For the Oct. 25 hike, Pinnacles Cultural Resources Program Manager Timothy Babalis led the class through McCabe Canyon. Babalis focused on the human history of the canyon, which the Chalon tribe likely used as a seasonal hunting ground. 

Babalis started the hike at an archaeological site indicating Indigenous hunting activity—an area covered in rock chips—which he identified as examples of ‘lithic scatter,’ the byproducts of Indigenous weapon-making. He also said that the ark hasn’t found any evidence of permanent dwellings.

“They likely never lived here permanently,” Babalis said, but “it’s a good place to hunt.”

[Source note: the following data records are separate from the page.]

First-principles data

[r2SCAN+U] Cu3MgFe2O8 (No. 166) (remark: may be too low, without LO-TO splitting): highest phonon frequency = 662 cm-1
[r2SCAN meta-GGA] BaCa(SeO4)2 (R-3): isochoric specific heat at 298 K = 0.483 J/(g K)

crystal, space group, case, functional, remark, result
Hg2S3Zn, No. 36, -, GGA-PBEsol, doubtful: the gap is so narrow that the bands may be inverted, hole eff. mass (directional harmonic avg.) 0.106 mₑ
Pt2ScSrZn, No. 119, "(100) slab, t_film = 10.4 Å", HSE06, -, WF 3.45 eV
Ag2Au6Ge, No. 65, "(010) slab, t_film = 21.1 Å", EV93, -, DOS within ~0.2 eV of E_F 0.361 states/eV per atom
CaPS3, -, "neutral V_P in a sheet, simulation box of 40 atoms", LDA, doubtful, electron affinity 4.35 eV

DFT results

Within r2SCAN meta-GGA, monoclinic Ir6 Mn1 Ti5 in #10 is found to have a bulk modulus of 235 GPa. Within r2SCAN+rVV10, rhombohedral ScI₃ (scandium(III) iodide) in #148 is found to have an elastic constant (C11) of 36.7 GPa, an elastic constant (C12) of 9.7 GPa, an elastic constant (C13) of 4.6 GPa, an elastic constant (C33) of 23.4 GPa, an elastic constant (C44) of 6.3 GPa and an elastic constant (C14) of 0.1 GPa.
Calculated properties

compound, space group, expt., theory, mean atomic volume [Å^3/atom]
Pd5Pt4Zn4, "I4/m, No. 87", -, r2SCAN meta-GGA, 14
CsBaNp2O7, P4/mmm, -, r2SCAN meta-GGA, 19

As the hike continued, Salvin and Babalis pointed out various plants and trees. Pinnacles is home to two kinds of oak trees: valley oaks and coast live oaks. Both would have provided acorns, a staple of the Chalon diet. Students even learned to identify certain plants by their smell, like the pungent balsamic smell of vinegar weed dotting the ground, or the sweet-hay scent of coyote brush.

Then, the troupe came to a forested area thick with grassy bushes, which Babalis explained was all sedge. Sedge roots were among the materials the Chalon would have used for basket-making. The Chalon cultivated the grasses to make the roots straight so they could be woven more easily. Babalis said the intersection of resources have convinced park staff and archeologists that the Chalon likely cultivated McCabe Canyon. 

“These things are all growing next to each other,” said Babalis, “We were still left with that feeling.”

Babalis led the class further to a bed of deer grasses, another staple resource for the Chalon. The lecture portion of the hike ended at the ‘Mother Oak,’ the name European settlers gave to a large oak tree in McCabe Canyon. The stop was a fitting end for a hike filled with exploration, inquiry and humor. Some students climbed the tree, found a fungus growth and passed a piece of it around. 

Salvin started hiking at Pinnacles when she moved to Hollister in 2002. She believes the park is a local and national treasure, and envisions Hollister as a gateway to it. She structures the English 1A class around roughly 10 hikes there, culminating at the end of the semester in an essay advocating for something discovered on the hike. She said she’s shared three previous student essays with the park superintendent and staff. 

“This class has definitely turned into activism,” she said.